The pattern to succeed

VTH 006While the serious target shooter may agonise about stock dimensions, barrel length and so on, what is often forgotten is the importance of ballistics, that is except for the very best of them. Down the years shotgun cartridges, and the patterns they deliver, have always been an abiding preoccupation among the top target shooters of the world. That is simply because they hit most of what they shoot at and so they are always looking for a cartridge that will provide those one or two extra broken targets that stand between them and the biggest prizes in their game.

In contrast, it seems with most shooters it is recoil rather than patterns that is the major concern, which I find hard to understand as cartridge loads have never been lighter or our guns heavier. I am, however, quite confident that the vast majority of modern shooters never pattern their guns, or only do so in the most perfunctory way, but if you want to be up there with the best its time you did. Bearing in mind that now the mandatory shot load under CPSA rules is 28-gram and the ISSF 24-gram, one thing is certain: under modern regulations you have far less pellets. I remember patterning my first Browning A1 Trap gun after I’d had the bottom barrel regulated by Westley Richards in Birmingham to deliver a  choke pattern equating to 65 per cent of the shot charge at 40 yards with 32 grams of size 7 shot, which was the standard Trap load at that time. With that I would have expected to put 268 pellets in a 30” diameter circle and at about 35 yards where I would actually take my first shot that choke and shot load combination ensured nothing could get through it. Try the same exercise with a 24-gram load that we are now obliged to use and you get a very different picture. With 30thou of choke in the bottom barrel of a modern Trap gun, a densely concentrated pattern covering about half that area is the usual result. There is then a premium on accuracy far greater than it was. It is true, however, that modern cartridges are in many ways much better than they were.

Great strides have been made with faster burning powders so the shot load is delivered to the target quicker, however it’s still pattern quality that counts most. Wadding in the form of plastic shot cups helps in this area preventing deformation of the pellets, which is vitally important as now each pellet does its job by remaining spherical; deformed pellets that become flyers don’t break targets. Another advantage the modern shooter has is the interchangeable choke. The regulating of fixed chokes with a specific cartridge may be beneficial, but only if you stay with the same brand; change to something else and everything could be different. With detachable chokes you can experiment with every constriction and every brand of cartridge to get the optimum result.

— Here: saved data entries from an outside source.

Task: estimate the r2SCAN result for beta-TaNO in P2_1/c (remark: doubtful: two programs disagree under PBEsol).
Answer: formation energy -2.2 eV/atom

Task: estimate the HSE06+D3(BJ) result for LiSe8 in P-1.
Answer: lowest optical phonon at the zone centre (negative if imaginary) 30.72 cm⁻¹

Q: What does LDA give for wurtzite CdTe in P63mc (-0.5% uniaxial strain along [0001])?
A: The computed smallest direct gap is 0.658 eV.
When CdTe (P63mc) is measured, the band gap is 1.47 eV (film, UV-Vis absorption).

Q: What does r2SCAN give for barium ruthenium arsenide (BaRuAs) in P4/nmm ((001) biaxial strain, ε = +1%)?
A: The lowest optical phonon at the zone centre (negative if imaginary) is 62.25 cm⁻¹.

Task: estimate the PBEsol result for titanium nitride (Ti2N) in Pnnm (in the Zr2N lattice).
Answer: density of states within about 0.2 eV of the Fermi level 0.656 states/eV per atom, Drude plasma energy (mean over directions) 2.981 eV and resistivity times mean free path, ρλ (mean over directions) 16.05 10⁻¹⁶ Ω m²

Task: estimate the HSE06 result for SrTiPt2In intermetallic in I-4m2.
Answer: density of states within about 0.2 eV of the Fermi level 0.762 states/eV per atom, elastic constant C11 90.95 GPa, elastic constant C12 113.6 GPa, elastic constant C13 92.04 GPa, elastic constant C33 169.8 GPa and elastic constant C44 16.16 GPa

Q: What does r2SCAN+D3(BJ) give for LiH3S2 in C2/m (remark: doubtful)?
A: The hole mass (harmonic mean over directions) is 1.314 m_e.

Task: estimate the HSE06 result for hafnium tantalum nitride (HfTaN) in P3m1.
Answer: computed band gap 0.0 eV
Computed values

Crystal & Theory & Result \\
\hline
P-gold(I) bromide & r2SCAN+rVV10 & bulk modulus K 21 GPa \\
L12 trinickel aluminide & DFT-PBE & atomic volume 11.3 A^3/atom \\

DFT results

Task: estimate the MS0 result for C₄H₁₂Br₄CuN₂ (C2/c, No. 15).
Answer: calculated VBM–CBM gap 1.3 eV

Q: What does HSE12s give for orthorhombic CrB (strained +3% in shear between [001] and [010])?
A: The calculated VBM–CBM gap is 0.0 eV.
Experimentally, unstrained CrB (orthorhombic, Bf type, Cmcm) has a band gap of 0 eV (metallic, no gap).

Task: estimate the HSE06@PBE result for a 2D sheet of InGa₂TeSe₂ (ε_yy = +3%, other strain components zero, y in-plane and ⊥ shortest lattice vector).
Answer: calculated VBM–CBM gap 1.7 eV

Task: estimate the HISS result for rutile SnO₂ (under uniaxial strain of +1.6% in the [110] direction).
Answer: calculated VBM–CBM gap 4.3 eV
In experiments on unstrained SnO2 (rutile, P42/mnm), the band gap is 3.5 eV.

Q: What does r2SCAN+rVV10 give for HfPtS4 (P-3m1)?
A: The calculated VBM–CBM gap is 0.7 eV.

Task: estimate the DSH result for SbAlO₃ (Cm, No. 8).
Answer: calculated VBM–CBM gap 4.3 eV

Task: estimate the rVV10 result for C₁₀H₈I₂N₂Ni (C2/c, No. 15).
Answer: calculated VBM–CBM gap 1.1 eV

Task: estimate the HSE06 result for LuOs2Ge2 (I4/mmm).
Answer: calculated VBM–CBM gap 0.0 eV

Q: What does rev-vdW-DF2 give for C₂₀H₁₆Br₂ (P-1, No. 2) (at 3 GPa)?
A: The calculated VBM–CBM gap is 3.0 eV.

Task: estimate the LDA result for C6Cl4O2 (P21/c) (+4.5% biaxial strain in the (001) plane).
Answer: calculated VBM–CBM gap 1.5 eV

Task: estimate the HSE06 result for Ca₂Co₂N₃ (C2/m, No. 12) (at 20 GPa).
Answer: calculated VBM–CBM gap 0.0 eV

Q: What does r²SCAN give for TiCu₆Al₅ (Cmmm, No. 65)?
A: The calculated VBM–CBM gap is 0.0 eV.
Simulation summary

Q: What does r²SCAN give for TiCuAl2 in P4/mmm?
A: The mean density of states in a window of roughly ±0.2 eV centred on E_F is 0.477 states/eV per atom, the mean Fermi speed is 4.548 10⁵ m/s, the shear modulus (VRH average) is 77.89 GPa, the E_VRH is 194.7 GPa, the c11 is 213.7 GPa and the c12 is 79.04 GPa.

Q: What does SevenNet-l3i5 (machine-learned potential) give for Y2STeH2 in #164 (remark: without LO-TO splitting)?
A: The highest-frequency Γ mode without LO–TO splitting is 1281 cm^-1.

Q: What does r²SCAN give for NbIr2Cu3Al2 in #156?
A: The mean density of states in a window of roughly ±0.2 eV centred on E_F is 0.492 states/eV per atom.

Q: What does HSE06+D3(BJ) give for C7H5Br2NO2 in #2 (-1.5% [001] uniaxial strain)?
A: The calculated energy band gap is 3.8 eV.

Choice of shot size is another matter to consider. While at long range the largest shot size is always the best choice, there is room for manoeuvre for those closer up. It therefore makes good sense, particularly for sporting shooters, to use a smaller pellet size when looking for a denser pattern; 8s, 9s, and even 9  are available. Again, pattern some and see the difference they can make.

Pattern testing for point of impact is every bit as important as pellet count and distribution. An ill-fitting gun that doesn’t deliver the shot charge to where you point the gun is of course disastrous, and can only be properly identified with the use of a pattern plate. Setting up a new gun with an Olympic medal-winning Trap shooter recently, to begin with he wasn’t hitting anything. A quick trip to the pattern plate revealed the gun was consistently delivering the pattern high and right of his point of aim. Some changes with the gun’s adjustable comb quickly got our man back on target. Another demonstration of the importance of the pattern plate and also the advantages of an adjustable stock, which together with the interchangeable choke provides the modern shooter with no excuses for not being able to pattern for success.